# Exercise objective
When the line containing "- Ge₂SiN₄ [#160], neutral" is found in the data below, copy it and each line after it through the line containing "- Ga₅As₂Sb₃ [#160], (112̄0)", exactly and with no others.

# Supplied data
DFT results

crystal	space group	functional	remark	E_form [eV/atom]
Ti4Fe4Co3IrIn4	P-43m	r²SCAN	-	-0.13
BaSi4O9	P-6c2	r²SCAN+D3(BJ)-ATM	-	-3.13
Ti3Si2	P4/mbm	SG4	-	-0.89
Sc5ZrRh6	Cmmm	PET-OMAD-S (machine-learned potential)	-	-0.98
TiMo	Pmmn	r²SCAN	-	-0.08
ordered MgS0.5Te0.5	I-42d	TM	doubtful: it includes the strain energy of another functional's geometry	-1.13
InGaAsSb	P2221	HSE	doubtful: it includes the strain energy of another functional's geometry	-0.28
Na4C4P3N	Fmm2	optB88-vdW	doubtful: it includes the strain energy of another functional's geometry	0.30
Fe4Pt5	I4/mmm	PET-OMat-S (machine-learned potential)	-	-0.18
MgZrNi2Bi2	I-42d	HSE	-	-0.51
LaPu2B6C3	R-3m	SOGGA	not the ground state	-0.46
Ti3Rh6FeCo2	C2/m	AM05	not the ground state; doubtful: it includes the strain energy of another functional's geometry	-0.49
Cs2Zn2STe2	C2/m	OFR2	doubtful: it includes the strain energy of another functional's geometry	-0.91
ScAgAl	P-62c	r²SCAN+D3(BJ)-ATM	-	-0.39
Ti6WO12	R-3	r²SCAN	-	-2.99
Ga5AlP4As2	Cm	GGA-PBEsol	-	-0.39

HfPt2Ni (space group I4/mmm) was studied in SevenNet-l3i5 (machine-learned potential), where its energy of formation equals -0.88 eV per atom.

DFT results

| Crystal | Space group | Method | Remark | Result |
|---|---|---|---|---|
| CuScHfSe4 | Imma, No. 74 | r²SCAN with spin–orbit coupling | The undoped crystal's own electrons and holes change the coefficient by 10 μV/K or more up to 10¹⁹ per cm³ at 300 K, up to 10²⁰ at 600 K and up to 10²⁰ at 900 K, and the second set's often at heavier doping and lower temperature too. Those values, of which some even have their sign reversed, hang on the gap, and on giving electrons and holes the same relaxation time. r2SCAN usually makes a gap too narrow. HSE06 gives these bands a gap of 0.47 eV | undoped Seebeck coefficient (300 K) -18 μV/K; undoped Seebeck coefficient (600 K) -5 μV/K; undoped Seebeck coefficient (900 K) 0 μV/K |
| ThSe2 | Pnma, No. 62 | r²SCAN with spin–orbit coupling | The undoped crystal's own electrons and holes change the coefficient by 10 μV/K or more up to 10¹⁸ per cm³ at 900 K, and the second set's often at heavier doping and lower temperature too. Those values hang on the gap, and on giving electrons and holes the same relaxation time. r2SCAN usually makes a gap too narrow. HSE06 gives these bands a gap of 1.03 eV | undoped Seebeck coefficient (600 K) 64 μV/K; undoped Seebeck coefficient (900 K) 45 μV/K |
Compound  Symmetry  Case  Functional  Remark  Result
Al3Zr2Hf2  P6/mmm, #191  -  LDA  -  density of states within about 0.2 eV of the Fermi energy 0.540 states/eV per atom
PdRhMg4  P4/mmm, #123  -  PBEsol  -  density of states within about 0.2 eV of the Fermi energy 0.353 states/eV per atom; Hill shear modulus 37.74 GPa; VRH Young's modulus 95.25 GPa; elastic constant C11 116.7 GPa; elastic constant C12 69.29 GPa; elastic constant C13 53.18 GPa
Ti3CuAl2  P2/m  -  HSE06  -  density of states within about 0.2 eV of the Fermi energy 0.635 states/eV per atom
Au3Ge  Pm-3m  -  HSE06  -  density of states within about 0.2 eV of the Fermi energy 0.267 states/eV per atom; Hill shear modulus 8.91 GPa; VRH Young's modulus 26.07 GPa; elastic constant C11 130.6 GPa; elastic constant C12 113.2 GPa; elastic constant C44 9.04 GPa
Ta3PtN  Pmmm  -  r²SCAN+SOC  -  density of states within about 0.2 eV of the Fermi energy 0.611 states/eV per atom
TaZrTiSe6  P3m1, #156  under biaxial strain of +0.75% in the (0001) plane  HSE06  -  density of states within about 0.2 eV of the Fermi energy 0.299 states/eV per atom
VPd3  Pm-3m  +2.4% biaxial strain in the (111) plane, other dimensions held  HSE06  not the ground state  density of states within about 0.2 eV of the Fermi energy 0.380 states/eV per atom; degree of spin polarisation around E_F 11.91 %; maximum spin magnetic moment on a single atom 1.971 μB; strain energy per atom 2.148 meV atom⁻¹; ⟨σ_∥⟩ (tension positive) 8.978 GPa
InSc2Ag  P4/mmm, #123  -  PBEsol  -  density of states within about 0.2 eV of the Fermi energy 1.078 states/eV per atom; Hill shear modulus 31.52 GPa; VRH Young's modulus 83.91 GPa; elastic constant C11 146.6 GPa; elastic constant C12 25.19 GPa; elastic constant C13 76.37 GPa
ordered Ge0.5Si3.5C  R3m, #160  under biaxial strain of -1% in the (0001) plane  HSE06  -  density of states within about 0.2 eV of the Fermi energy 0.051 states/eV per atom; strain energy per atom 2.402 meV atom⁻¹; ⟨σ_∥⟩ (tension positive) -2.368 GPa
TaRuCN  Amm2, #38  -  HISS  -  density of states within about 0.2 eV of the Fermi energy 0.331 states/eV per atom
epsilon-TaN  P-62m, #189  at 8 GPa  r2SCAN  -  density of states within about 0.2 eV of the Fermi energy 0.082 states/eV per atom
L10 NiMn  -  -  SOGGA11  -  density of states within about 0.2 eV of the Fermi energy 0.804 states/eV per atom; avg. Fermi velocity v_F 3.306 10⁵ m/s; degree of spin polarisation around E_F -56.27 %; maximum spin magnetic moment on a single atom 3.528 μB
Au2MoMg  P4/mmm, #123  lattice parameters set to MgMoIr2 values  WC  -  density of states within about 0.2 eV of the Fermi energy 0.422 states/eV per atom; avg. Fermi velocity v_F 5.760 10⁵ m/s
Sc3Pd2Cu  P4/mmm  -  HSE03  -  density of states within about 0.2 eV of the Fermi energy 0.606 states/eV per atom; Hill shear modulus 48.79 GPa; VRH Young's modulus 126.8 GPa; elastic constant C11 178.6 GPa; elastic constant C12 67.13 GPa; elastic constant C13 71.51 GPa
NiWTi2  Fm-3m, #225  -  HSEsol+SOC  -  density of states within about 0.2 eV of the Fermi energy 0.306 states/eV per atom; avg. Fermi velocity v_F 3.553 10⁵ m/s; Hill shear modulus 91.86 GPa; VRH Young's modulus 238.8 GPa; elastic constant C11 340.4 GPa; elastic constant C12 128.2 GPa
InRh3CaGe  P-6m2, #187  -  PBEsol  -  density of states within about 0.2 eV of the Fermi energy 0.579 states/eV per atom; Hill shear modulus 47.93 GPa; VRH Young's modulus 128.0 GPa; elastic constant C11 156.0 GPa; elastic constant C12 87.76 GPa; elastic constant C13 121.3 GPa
---
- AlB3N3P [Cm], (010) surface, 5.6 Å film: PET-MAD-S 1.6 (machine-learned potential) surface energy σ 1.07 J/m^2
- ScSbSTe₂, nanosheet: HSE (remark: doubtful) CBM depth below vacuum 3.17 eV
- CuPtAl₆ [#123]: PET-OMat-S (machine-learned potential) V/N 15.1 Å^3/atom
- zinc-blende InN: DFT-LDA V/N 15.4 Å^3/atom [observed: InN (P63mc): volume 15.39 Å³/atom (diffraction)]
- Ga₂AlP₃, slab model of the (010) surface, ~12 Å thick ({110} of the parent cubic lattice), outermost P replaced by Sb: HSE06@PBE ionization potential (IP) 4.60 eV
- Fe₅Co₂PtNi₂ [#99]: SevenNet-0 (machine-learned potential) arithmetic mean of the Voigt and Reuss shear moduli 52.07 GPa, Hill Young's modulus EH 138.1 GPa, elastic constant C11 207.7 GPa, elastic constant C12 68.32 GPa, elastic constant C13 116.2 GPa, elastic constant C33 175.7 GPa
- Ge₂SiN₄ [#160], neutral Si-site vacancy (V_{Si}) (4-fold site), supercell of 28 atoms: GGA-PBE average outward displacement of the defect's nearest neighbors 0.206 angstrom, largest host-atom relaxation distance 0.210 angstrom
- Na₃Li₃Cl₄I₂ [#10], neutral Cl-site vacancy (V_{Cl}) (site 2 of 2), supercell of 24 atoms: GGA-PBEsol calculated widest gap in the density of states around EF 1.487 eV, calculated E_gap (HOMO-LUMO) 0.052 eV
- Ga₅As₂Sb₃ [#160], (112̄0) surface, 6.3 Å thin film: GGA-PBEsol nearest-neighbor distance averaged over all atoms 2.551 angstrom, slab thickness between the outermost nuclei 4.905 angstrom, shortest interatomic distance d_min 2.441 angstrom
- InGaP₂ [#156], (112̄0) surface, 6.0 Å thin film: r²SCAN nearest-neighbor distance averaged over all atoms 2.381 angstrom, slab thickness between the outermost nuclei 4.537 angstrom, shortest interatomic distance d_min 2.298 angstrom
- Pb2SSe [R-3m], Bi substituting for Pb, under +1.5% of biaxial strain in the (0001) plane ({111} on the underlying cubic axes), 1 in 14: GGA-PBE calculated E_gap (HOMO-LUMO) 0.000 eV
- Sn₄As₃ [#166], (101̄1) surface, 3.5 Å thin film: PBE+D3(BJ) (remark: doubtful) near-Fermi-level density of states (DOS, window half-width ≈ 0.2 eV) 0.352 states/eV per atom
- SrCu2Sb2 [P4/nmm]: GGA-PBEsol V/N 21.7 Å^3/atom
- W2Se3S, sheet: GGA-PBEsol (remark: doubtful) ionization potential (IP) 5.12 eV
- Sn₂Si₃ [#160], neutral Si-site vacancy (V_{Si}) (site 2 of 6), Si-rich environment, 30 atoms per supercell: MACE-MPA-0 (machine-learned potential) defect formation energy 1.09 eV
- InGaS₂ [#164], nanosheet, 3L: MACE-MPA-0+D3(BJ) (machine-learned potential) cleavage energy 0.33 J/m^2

# Written response
- Ge₂SiN₄ [#160], neutral Si-site vacancy (V_{Si}) (4-fold site), supercell of 28 atoms: GGA-PBE average outward displacement of the defect's nearest neighbors 0.206 angstrom, largest host-atom relaxation distance 0.210 angstrom
- Na₃Li₃Cl₄I₂ [#10], neutral Cl-site vacancy (V_{Cl}) (site 2 of 2), supercell of 24 atoms: GGA-PBEsol calculated widest gap in the density of states around EF 1.487 eV, calculated E_gap (HOMO-LUMO) 0.052 eV
- Ga₅As₂Sb₃ [#160], (112̄0) surface, 6.3 Å thin film: GGA-PBEsol nearest-neighbor distance averaged over all atoms 2.551 angstrom, slab thickness between the outermost nuclei 4.905 angstrom, shortest interatomic distance d_min 2.441 angstrom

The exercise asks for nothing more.